Landscape depicting Massachusetts
Landscape depicting Massachusetts

Victor de Grailly
French View from Mount Holyoke, Massachusetts (and the Oxbow, Connecticut River) Oil on canvas
Museum purchase with funds provided by the 1072 Society, 2013 and the Susan Phillips Museum Acquisition Endowment

By Dennis Harper, curator of collections and exhibitions

One of the most significant American landscapes of the early nineteenth century is Thomas Cole’s View from Mount Holyoke, Northampton, Massachusetts, after a Thunderstorm––The Oxbow, done in 1836. This large painting at the Metropolitan Museum of Art in New York reflects the artist’s awareness of the American wilds being transformed by the forces of progress. Cole contrasts the distant valley’s well-tended farms and steam-powered trains with the foreground’s untamed wilderness, dominated by a blasted tree. The artist’s umbrella and other paraphernalia are packed and ready to be taken back down the bluff to civilization before the threatening thunderstorm erupts. The spectacular view of this curl in the Connecticut River was reason enough to depict this vista but Cole was equally taken with the possibility to reflect upon this young nation’s settlement and growth. Many historians have noted that Cole’s image was in fact a visual commentary on the doctrine of Manifest Destiny.

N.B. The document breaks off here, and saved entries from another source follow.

## wurtz-stannite AgCd2GaS4(100) with a WC-type ZrTe(11-20) overlayer
ML-r2SCAN+rVV10 with HSE06 band edges results
remark: this method failed a lab check
electron injection barrier: 0.32 eV

## cerium niobate (space group P21/c, no. 14)
ML-r2SCAN+U and HSE06 results
static dielectric constant κ: 45.6

## Ga3Pd2Pr (space group P6/mmm, no. 191)
ML-DFT-r2SCAN results
bulk modulus B0: 117 GPa

## Al12TcNi10 (space group Immm)
ML-DFT-r2SCAN results
plasma energy ħω_p: 4.28 eV

## CrIn28Be3N32 (space group P3m1, no. 156)
ML-DFT-r2SCAN results
static dielectric constant κ: 15.3

## BeCdSi2P4 (space group I-4), Ni on Be's site
ML-r2SCAN with HSE06 band edges results
remark: further charges may be stable
(0/−) CTL above the VBM: 1.28 eV

## InxGa1−xAs (x = 0.375)/AlAs1−xSbx (x = 0.625) interface, strained to GaSb (001)
ML-HSE06 with spin–orbit coupling results
remark: this method failed a lab check
valence band step from AlAs0.375Sb0.625 to In0.375Ga0.625As: 0.17 eV

## Hf0.55Si0.16Zr0.15Al0.14O1.93 glass
ML-r2SCAN+rVV10 results
remark: a learned potential made the glass
volumetric mass density: 7.00 g/cm3

## AlN(0001) contacted by Fe3Ge
ML-r2SCAN with HSE06 band edges results
remark: this method failed a lab check
electron injection barrier: 2.39 eV

## TaNaN2 (space group I-42d, no. 122)
ML-DFT-r2SCAN results
me*: 0.74 m_e

## La0.5Bi0.5Ga0.25Sc0.75O3/SrxPb1−xHfO3 (x = 0.5) interface, strained to PbSnO3 (001)
an ML model of a dielectric-dependent hybrid with spin–orbit coupling results
remark: this method failed a lab check
valence band step from Sr0.5Pb0.5HfO3 to La0.5Bi0.5Ga0.25Sc0.75O3: -0.15 eV

## TiPdPb (space group P63/mmc), (10-10) surface
ML-DFT-r2SCAN results
electron work function: 4.41 eV

## (0 1 0) ZnRuCoY2 surface (space group Imm2, no. 44)
ML-RPBE results
sulfur adsorption energy calculated with the RPBE functional: -2.82 eV

## HfCd7In16Ge8Au32 (space group I-42m)
ML-DFT-HSE06 results
predicted Eg: 0.00 eV

## NaxAg1−xTaO3 (x = 0.5)/SrHfxSn1−xO3 (x = 0.25) interface, strained to SrTiO3 (001)
an ML model of a dielectric-dependent hybrid with spin–orbit coupling results
remark: this method failed a lab check
conduction band step from Na0.5Ag0.5TaO3 to SrHf0.25Sn0.75O3: 1.13 eV

## PbZnTeO3Br2 (space group Pnma, no. 62)
ML-DFT-r2SCAN results
mh: 3.6 m_e

## V2Sn2AsH6CBr9 (space group P21, no. 4)
ML-DFT-HSE06 results
predicted Eg: 2.77 eV

## KGe2SbSe6 (space group P-1, no. 2)
ML-DFT-r2SCAN results
predicted Eg: 1.58 eV

## BaPd2Si2 (space group I4/mmm), (001) surface
ML-DFT-r2SCAN results
γ_surf: 0.83 J m-2

## (3 3 1) AuScGe surface (space group F-43m, no. 216)
ML-DFT-r2SCAN results
γ_surf: 1.46 J m-2

## Ni3Ge (space group Pm-3n, no. 223), Ni diffusion via vacancies, path: the easiest
ML-r2SCAN on a learned potential's paths results
activation barrier for hopping: 0.90 eV

## α-Ga2O3(0001) contacted by ScSi
ML-DFT-r2SCAN results
interfacial energy γ: -5.18 J m-2

## SnS monolayer/Re(0001) interface
ML-r2SCAN+rVV10 results
unrelaxed work of adhesion: 2.66 J m-2

## Ti2Ge2SePt (space group P4mm)
ML-DFT-r2SCAN results
shear modulus: 55 GPa

## Se73Si14Zr13 glass
ML-DFT-r2SCAN results
remark: a learned potential made the glass
static dielectric constant ε0: 9.3

## rock-salt NaI(100) with an orthorhombic Mo2C(010) overlayer
ML-r2SCAN+rVV10 with HSE06 band edges results
remark: this method failed a lab check
electron injection barrier: 1.29 eV

## Ge39S11Sb6Si19Te25 glass
ML-DFT-HSE06 results
remark: a learned potential made the glass
predicted electronic band gap ignoring tail states: 1.49 eV

## Pm-3m ZrIr3(110) on Pnma CaSnO3(010)
ML-r2SCAN+rVV10 results
remark: this method failed a lab check
work per unit area to separate the interface into two free surfaces: 2.83 J m-2

## spinel Co3O4(100)/rhombohedral Sb2Te3(0001) heterostructure
ML-r2SCAN+rVV10 with HSE06 band edges results
valence band step from Sb2Te3 to Co3O4: -1.81 eV

## PtSe2 monolayer/Td-WTe2 interface
ML-r2SCAN+rVV10 results
unrelaxed work of adhesion: 0.27 J m-2

## Ca2GeSi3Te6 (space group C2/m)
ML-r2SCAN+rVV10 results
remark: without LO-TO splitting
ω_max(Γ): 301 cm⁻¹

## Ga4CdP4Se (space group R3m, no. 160), Cd diffusion via vacancies, ion charge: 2, path: the easiest
ML-r2SCAN on a learned potential's paths results
activation barrier for hopping: 0.72 eV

The image by Cole makes for an interesting comparison with the present painting, completed a few years later by the French artist Victor de Grailly, one of three known versions by the artist. The others are in the collections at Smith College Museum of Art (ca. 1840) and Mead Art Museum at Amherst College (ca. 1845). Though famous for his Hudson River School-style landscapes of the United States, de Grailly likely never traveled to America. Inspiration for this work and his many other American landscapes was the 1840 London publication American Scenery, containing detailed descriptions of American landmarks and tourist destinations with engravings after the artist William Henry Bartlett.

Although little is known of de Grailly’s life, it appears he pursued two distinct artistic careers. A student of the neo-classical painter Jean Victor Bertin, de Grailly was an active participant in the Paris academic salons for almost fifty years, exhibiting Romantic paintings inspired by Camille Corot for which he was awarded two medals. Outside the salon competitions, he produced a group of very marketable American landscapes, often, as in this case, in multiples. Though de Grailly was not the only painter to capitalize on the popular views in American Scenery, he was among the most successful. His receptive American audience is evidenced by the fact that his Hudson River School work was exhibited in Baltimore, Charleston, and New York between 1845 and 1858.

Since de Grailly’s canvas was intended as a popular scenic view it has less of the underlying allegoriy of Cole’s painting. Unlike Cole, who depicts the raw natural setting of the overlook, de Grailly features a park-like setting inhabited by a group of fashionable figures on an outing wearing top hats and sweeping full skirts. In the distance we view a flourishing and well-established valley crowned by a bright sky spotted with voluminous clouds. De Grailly’s image characterizes the New World as an idyllic place of order, reason, and prosperity––something that would appeal to both a European’s fantasy of America and to the enthusiastic aspirations of his optimistic American clientele.